◆ What to produce: Should the word "exchange" occur in a line of the records, copy that line.

Saved data entries
=-=-=

First-principles data

orthorhombic C2Cl4N3P [Cmcm, #63] (P = 1 GPa) was studied in r2SCAN+D4 (remark: doubtful), where its electron band mass equals 3.51 m₀.
rhombohedral Mg3Sc2O6 [R3m, #160] was studied in HSEsol, where its electron band mass equals 0.75 m₀.
monoclinic MgGeO3 [P21/m, #11] (P = 4 GPa) was studied in OFR2, where its electron band mass equals 0.37 m₀.
Within TASK, Y2ScAlN4 [Pmm2] is found to have an electron band mass of 0.32 m₀.
Within HSE, triclinic CaTi2O5 [P-1, #2] (remark: doubtful) is found to have an electron band mass of 1.22 m₀.
Within LDA, monoclinic BiSeI [P21/m, #11] is found to have an electron band mass of 0.21 m₀.
triclinic C10H5ClO3 [P-1, #2] was studied in HSE06+D3(BJ), where its electron band mass equals 6.55 m₀.
triclinic C4H9NO2Se [P-1, #2] was studied in rVV10 (remark: doubtful: the cell isn't fully relaxed), where its electron band mass equals 2.17 m₀.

low quartz (SiO2), Ga substitutional on Si, on 1 of 9 sublattice sites; PBEsol; cell spin magnetic moment 1 μB; maximum spin magnetic moment on a single atom 0.169 μB
Cu3AgBr4 [P-43m, #215]; PET-MAD-S 1.6 (machine-learned potential); formation enthalpy -0.44 eV atom⁻¹
Ga2Al3 [Immm, #71], neutral Al-on-Ga antisite, supercell size: 35 atoms; PBEsol; density of states within about 0.4 eV of the Fermi energy 0.399 states/eV per atom
Zr4VC5 [R-3m]; PBEsol; length of lattice vector a 3.237 angstrom; cell length c 39.38 angstrom
Ge7Si3 [R3m], neutral Ge vacancy (site 1 of 7), 40-atom cell; SCAN; calculated energy separation between the highest filled and lowest empty states 0.000 eV
Ag3AuS2 [R32, #155], (0001)-oriented surface, 8.2 Å thick film; HSE06@PBE; IP 6.63 eV
wurtzite BeO [P63mc, #186]; PBE; atomic volume 7.0 Å^3/atom; vs experiment: volume 6.90 Å³/atom (diffraction)
TaWS4 [P-6m2, #187]; r2SCAN+D3(BJ); density of states within about 0.4 eV of the Fermi energy 0.334 states/eV per atom
LiAgF2 [Pmn21, #31], (110)-oriented surface, 8.5 Å thick film; LDA (remark: doubtful: it includes the strain energy of another functional's geometry); surface energy σ 0.23 J/m^2
ThSb2 [P4/nmm, #129], (100)-oriented surface, 8.7 Å thick film; rev-vdW-DF2; WF 4.97 eV
Ga2PAs [Pmc21], (110) surface, 3.4 Å film; RPBE (remark: doubtful: it includes the strain energy of another functional's geometry); surface energy σ 0.37 J/m^2
SnHfGe2 [R3m, #160]; PBE (remark: doubtful); density of states within about 0.2 eV of the Fermi energy 0.144 states/eV per atom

Calculated properties

- CuIr3 in Cmmm: WC electronic DOS in a window of about ±0.2 eV centered on the Fermi energy 1.515 states/eV per atom, mean Fermi velocity ⟨v_F⟩ 3.208 10⁵ m/s
- Cd₂PoSe in I4̄2d: rVV10 atomic volume 34.6 Å³ per atom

r2SCAN+U+rVV10 gives Ge2WF8 (space group P-1, No. 2) a vibrational contribution to the free energy at 50 K of 46 meV/atom, a vibrational contribution to the free energy at 100 K of 42 meV/atom, a vibrational contribution to the free energy at 200 K of 25 meV/atom, a vibrational contribution to the free energy at 298 K of -1 meV/atom, a vibrational contribution to the free energy at 600 K of -121 meV/atom and a vibrational contribution to the free energy at 1000 K of -337 meV/atom. r2SCAN+rVV10 predicts that La3AlS6 (space group Cmc2_1, No. 36) has a vibrational contribution to the free energy at 50 K of 37 meV/atom, a vibrational contribution to the free energy at 100 K of 34 meV/atom, a vibrational contribution to the free energy at 200 K of 17 meV/atom, a vibrational contribution to the free energy at 298 K of -10 meV/atom, a vibrational contribution to the free energy at 600 K of -135 meV/atom and a vibrational contribution to the free energy at 1000 K of -359 meV/atom. r2SCAN+rVV10 predicts that RbCuThS3 (space group Cmcm, No. 63) has a vibrational contribution to the free energy at 50 K of 30 meV/atom, a vibrational contribution to the free energy at 100 K of 25 meV/atom, a vibrational contribution to the free energy at 200 K of 3 meV/atom, a vibrational contribution to the free energy at 298 K of -29 meV/atom, a vibrational contribution to the free energy at 600 K of -170 meV/atom and a vibrational contribution to the free energy at 1000 K of -417 meV/atom. DFT-r2SCAN gives BaMnH9 (space group P6_3/mmc, No. 194) a vibrational contribution to the free energy at 50 K of 175 meV/atom, a vibrational contribution to the free energy at 100 K of 173 meV/atom, a vibrational contribution to the free energy at 200 K of 167 meV/atom, a vibrational contribution to the free energy at 298 K of 156 meV/atom, a vibrational contribution to the free energy at 600 K of 102 meV/atom and a vibrational contribution to the free energy at 1000 K of -9 meV/atom. r2SCAN+rVV10 gives matlockite-type barium fluoroiodide a vibrational contribution to the free energy at 50 K of 22 meV/atom, a vibrational contribution to the free energy at 100 K of 16 meV/atom, a vibrational contribution to the free energy at 200 K of -11 meV/atom, a vibrational contribution to the free energy at 298 K of -49 meV/atom, a vibrational contribution to the free energy at 600 K of -209 meV/atom and a vibrational contribution to the free energy at 1000 K of -481 meV/atom. DFT-r2SCAN gives potassium tetrahydridozincate (space group Pnma, No. 62) a vibrational contribution to the free energy at 50 K of 102 meV/atom, a vibrational contribution to the free energy at 100 K of 100 meV/atom, a vibrational contribution to the free energy at 200 K of 87 meV/atom, a vibrational contribution to the free energy at 298 K of 67 meV/atom, a vibrational contribution to the free energy at 600 K of -22 meV/atom and a vibrational contribution to the free energy at 1000 K of -190 meV/atom. DFT-r2SCAN gives ordered Cd0.5Zn0.5S (space group Pmc2_1, No. 26) a vibrational contribution to the free energy at 50 K of 35 meV/atom, a vibrational contribution to the free energy at 100 K of 31 meV/atom, a vibrational contribution to the free energy at 200 K of 12 meV/atom, a vibrational contribution to the free energy at 298 K of -18 meV/atom, a vibrational contribution to the free energy at 600 K of -149 meV/atom and a vibrational contribution to the free energy at 1000 K of -382 meV/atom. DFT-r2SCAN gives Fe5Ni2 (space group I4/mmm, No. 139) a vibrational contribution to the free energy at 50 K of 39 meV/atom, a vibrational contribution to the free energy at 100 K of 37 meV/atom, a vibrational contribution to the free energy at 200 K of 23 meV/atom, a vibrational contribution to the free energy at 298 K of 0.0 meV/atom, a vibrational contribution to the free energy at 600 K of -115 meV/atom and a vibrational contribution to the free energy at 1000 K of -325 meV/atom. DFT-r2SCAN gives Ba5Y8Zn4O21 (space group I4/m, No. 87) a vibrational contribution to the free energy at 50 K of 51 meV/atom, a vibrational contribution to the free energy at 100 K of 49 meV/atom, a vibrational contribution to the free energy at 200 K of 38 meV/atom, a vibrational contribution to the free energy at 298 K of 17 meV/atom, a vibrational contribution to the free energy at 600 K of -85 meV/atom and a vibrational contribution to the free energy at 1000 K of -278 meV/atom. r2SCAN+rVV10 predicts that Cu(NH3)2Br (space group C2/c, No. 15) has a vibrational contribution to the free energy at 50 K of 215 meV/atom, a vibrational contribution to the free energy at 100 K of 212 meV/atom, a vibrational contribution to the free energy at 200 K of 202 meV/atom, a vibrational contribution to the free energy at 298 K of 186 meV/atom, a vibrational contribution to the free energy at 600 K of 115 meV/atom and a vibrational contribution to the free energy at 1000 K of -17 meV/atom. DFT-r2SCAN predicts that G-phase V6Ni16Si7 has a vibrational contribution to the free energy at 50 K of 45 meV/atom, a vibrational contribution to the free energy at 100 K of 43 meV/atom, a vibrational contribution to the free energy at 200 K of 31 meV/atom, a vibrational contribution to the free energy at 298 K of 10 meV/atom, a vibrational contribution to the free energy at 600 K of -96 meV/atom and a vibrational contribution to the free energy at 1000 K of -295 meV/atom. DFT-r2SCAN gives Li4Al3Si3O12Cl (space group P-43n, No. 218) a vibrational contribution to the free energy at 50 K of 89 meV/atom, a vibrational contribution to the free energy at 100 K of 88 meV/atom, a vibrational contribution to the free energy at 200 K of 82 meV/atom, a vibrational contribution to the free energy at 298 K of 70 meV/atom, a vibrational contribution to the free energy at 600 K of 1 meV/atom and a vibrational contribution to the free energy at 1000 K of -143 meV/atom. r2SCAN+rVV10 predicts that Rb3K3SrI8 (space group R-3m, No. 166) has a vibrational contribution to the free energy at 50 K of 11 meV/atom, a vibrational contribution to the free energy at 100 K of -1 meV/atom, a vibrational contribution to the free energy at 200 K of -39 meV/atom, a vibrational contribution to the free energy at 298 K of -90 meV/atom, a vibrational contribution to the free energy at 600 K of -290 meV/atom and a vibrational contribution to the free energy at 1000 K of -616 meV/atom. DFT-r2SCAN gives Ag2MnCr2S6 (space group C2/m, No. 12) a vibrational contribution to the free energy at 50 K of 41 meV/atom, a vibrational contribution to the free energy at 100 K of 38 meV/atom, a vibrational contribution to the free energy at 200 K of 21 meV/atom, a vibrational contribution to the free energy at 298 K of -5 meV/atom, a vibrational contribution to the free energy at 600 K of -125 meV/atom and a vibrational contribution to the free energy at 1000 K of -342 meV/atom. DFT-r2SCAN gives SmRh4B4 (space group P4_2/nmc, No. 137) a vibrational contribution to the free energy at 50 K of 53 meV/atom, a vibrational contribution to the free energy at 100 K of 51 meV/atom, a vibrational contribution to the free energy at 200 K of 38 meV/atom, a vibrational contribution to the free energy at 298 K of 17 meV/atom, a vibrational contribution to the free energy at 600 K of -87 meV/atom and a vibrational contribution to the free energy at 1000 K of -281 meV/atom. r2SCAN+U gives Sr3YFeO6 (space group R-3c) a vibrational contribution to the free energy at 50 K of 51 meV/atom, a vibrational contribution to the free energy at 100 K of 49 meV/atom, a vibrational contribution to the free energy at 200 K of 38 meV/atom, a vibrational contribution to the free energy at 298 K of 18 meV/atom, a vibrational contribution to the free energy at 600 K of -83 meV/atom and a vibrational contribution to the free energy at 1000 K of -273 meV/atom. r2SCAN+U predicts that 6H hexagonal perovskite Ba3Cr2MoO9 has a vibrational contribution to the free energy at 50 K of 61 meV/atom, a vibrational contribution to the free energy at 100 K of 60 meV/atom, a vibrational contribution to the free energy at 200 K of 50 meV/atom, a vibrational contribution to the free energy at 298 K of 32 meV/atom, a vibrational contribution to the free energy at 600 K of -60 meV/atom and a vibrational contribution to the free energy at 1000 K of -237 meV/atom.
DFT results

| Compound | Symmetry | Case | Theory | Remark | Result | experiment |
|---|---|---|---|---|---|---|
| K$_{2}$Ni$_{2}$Ti$_{2}$O$_{7}$(10$\bar{1}$1) | P$\bar{3}$1m, No. 162 | - | r²SCAN+U | - | E$_{surf}$ 0.58 J/m^2 | - |
| AgAuSc$_{2}$O$_{4}$(1 2 $\bar{1}$) | P2/c, No. 13 | - | r²SCAN+rVV10 | - | E$_{surf}$ 1.03 J/m^2 | - |
| Ba7Ca8Cu(O2)16 | P1 | - | PBE0 | the magnetic order is undecided | maximum atomic magnetic moment μ$_{max}$ 0.67 μB; saturation magnetization 0.02 T | - |
| Th$_{2}$MoN$_{3}$(0 1 1) | Immm, No. 71 | - | r²SCAN | - | E$_{surf}$ 1.86 J/m^2 | - |
| VS2 | R3 | - | r²SCAN+rVV10 | the magnetic order is undecided | maximum atomic magnetic moment μ$_{max}$ 0.91 μB; saturation magnetization 0.01 T; magnitude of the spin polarization at the Fermi level 34 %; energy advantage of parallel spin alignment over the best alternative arrangement -1 meV per magnetic atom | - |
| InSiS3 | P-31m | - | G₀W₀@r²SCAN | - | calculated G0W0 band gap 2.30 eV | - |
| calcium orthotellurate | Pna2$_{1}$, No. 33 | nonmagnetic calculation | r²SCAN+rVV10 | - | ρ 4.16 g/cc; crystal binding energy relative to isolated atoms 5.24 eV/atom | - |
| SmNiSn | Pnma, No. 62 | - | r²SCAN | 4f moments left out | net spin moment 0.00 μB per atom | - |
| Pt12Cu8Be | C2/m | - | r²SCAN | - | shear modulus 75 GPa; elastic modulus 203 GPa | - |
| KThMg$_{2}$P$_{2}$N | P4/nmm, No. 129 | - | r²SCAN+rVV10 | - | net spin moment 0.00 μB per atom | - |
| CuZnTe$_{2}$ | R3m, No. 160 | slab: large | r²SCAN | - | ΔE$_{ads}$(CO) at the r²SCAN level -0.68 eV | - |
| Sr2Si5N8 | Cc | - | r²SCAN+U ΔSCF, scaled to measurement | - | estimated position of the lowest-energy 4f–5d absorption of trivalent cerium 2.98 eV | - |
| Mg$_{2}$ZnO$_{3}$(0 0 1) | Immm, No. 71 | - | HSE06, as a correction to r²SCAN | - | HSE06-calculated ionization energy (IE) 5.87 eV; electron affinity (EA) from the HSE06 hybrid functional 1.11 eV | - |
| SiSe2 | P-4m2 | - | HSE06+D3 | - | calculated direct gap E$_{g}$^dir 1.88 eV; ρ 4.38 g/cc | SiSe2 (phase not stated): density 3.665 g/cm³ |
| Na6LiScAl2Sn2O12 | C2/m | - | r²SCAN | - | volume 10.8 Å³ per atom | - |
| BaLaZr$_{2}$SbO$_{5}$ | P4/nmm, No. 129 | - | r²SCAN | - | formation energy from the elements -3.11 eV/atom | - |
| Ta6NiOs | Pm-3 | (321) surface, no spin | r²SCAN | - | E$_{surf}$ 2.99 J/m^2 | - |
| V3Tc2 | I4/mmm | - | r²SCAN | - | net spin moment 0.00 μB per atom | - |
| Sr$_{9}$Lu$_{2}$Bi$_{2}$Se$_{9}$ | C2/m, No. 12 | - | r²SCAN | - | bulk modulus 45 GPa | - |
| AsTeSe | C2/m | - | r²SCAN+rVV10 | - | shear modulus 13 GPa; elastic modulus 34 GPa | - |
| ε-Bi2O3 | Pccn | - | GGA-PBEsol | - | net spin moment 0.00 μB per atom | - |
| Zr5CN4 | P63/mmc | (10-17) surface | r²SCAN | - | E$_{surf}$ 2.26 J/m^2 | - |
| Cu2SiSe3 | Cc | elements: metals | r²SCAN | - | minimum site-exchange energy of two unlike atoms 1.56 eV | - |
| CaF2 | Fm-3m | - | HSE | - | calculated direct gap E$_{g}$^dir 9.73 eV | smallest direct gap 12.1 eV (far-UV reflectance) |
| Zn30SiTe29 | P1 | - | r²SCAN | - | volume 28.3 Å³ per atom | - |
| Li$_{12}$Ag$_{36}$Po$_{5}$Te$_{2}$(0001) | P$\bar{3}$, No. 147 | - | r²SCAN | - | E$_{surf}$ 0.16 J/m^2 | - |
| Cs$_{3}$AgTe | Pnma, No. 62 | - | r²SCAN+rVV10 | - | net spin moment 0.00 μB per atom | - |
| Bi$_{2}$Zr$_{6}$N$_{5}$ | R$\bar{3}$m, No. 166 | - | r²SCAN+rVV10 | - | volume 15.6 Å³ per atom | - |
| LiMn$_{6}$Si$_{6}$ | P6/mmm, No. 191 | elements: metals | r²SCAN | - | minimum site-exchange energy of two unlike atoms 0.98 eV | - |
| lead aluminate | P1, No. 1 | - | r²SCAN | - | bulk modulus 63 GPa | - |
| ZrPt2 | Pnma | - | r²SCAN | - | volume 17.1 Å³ per atom | - |
| CaPtIn$_{2}$(0 1 0) | Cmcm, No. 63 | - | r²SCAN | - | E$_{surf}$ 0.82 J/m^2 | - |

=-=-=

◆ Result of the task:
| Cu2SiSe3 | Cc | elements: metals | r²SCAN | - | minimum site-exchange energy of two unlike atoms 1.56 eV | - |
| LiMn$_{6}$Si$_{6}$ | P6/mmm, No. 191 | elements: metals | r²SCAN | - | minimum site-exchange energy of two unlike atoms 0.98 eV | - |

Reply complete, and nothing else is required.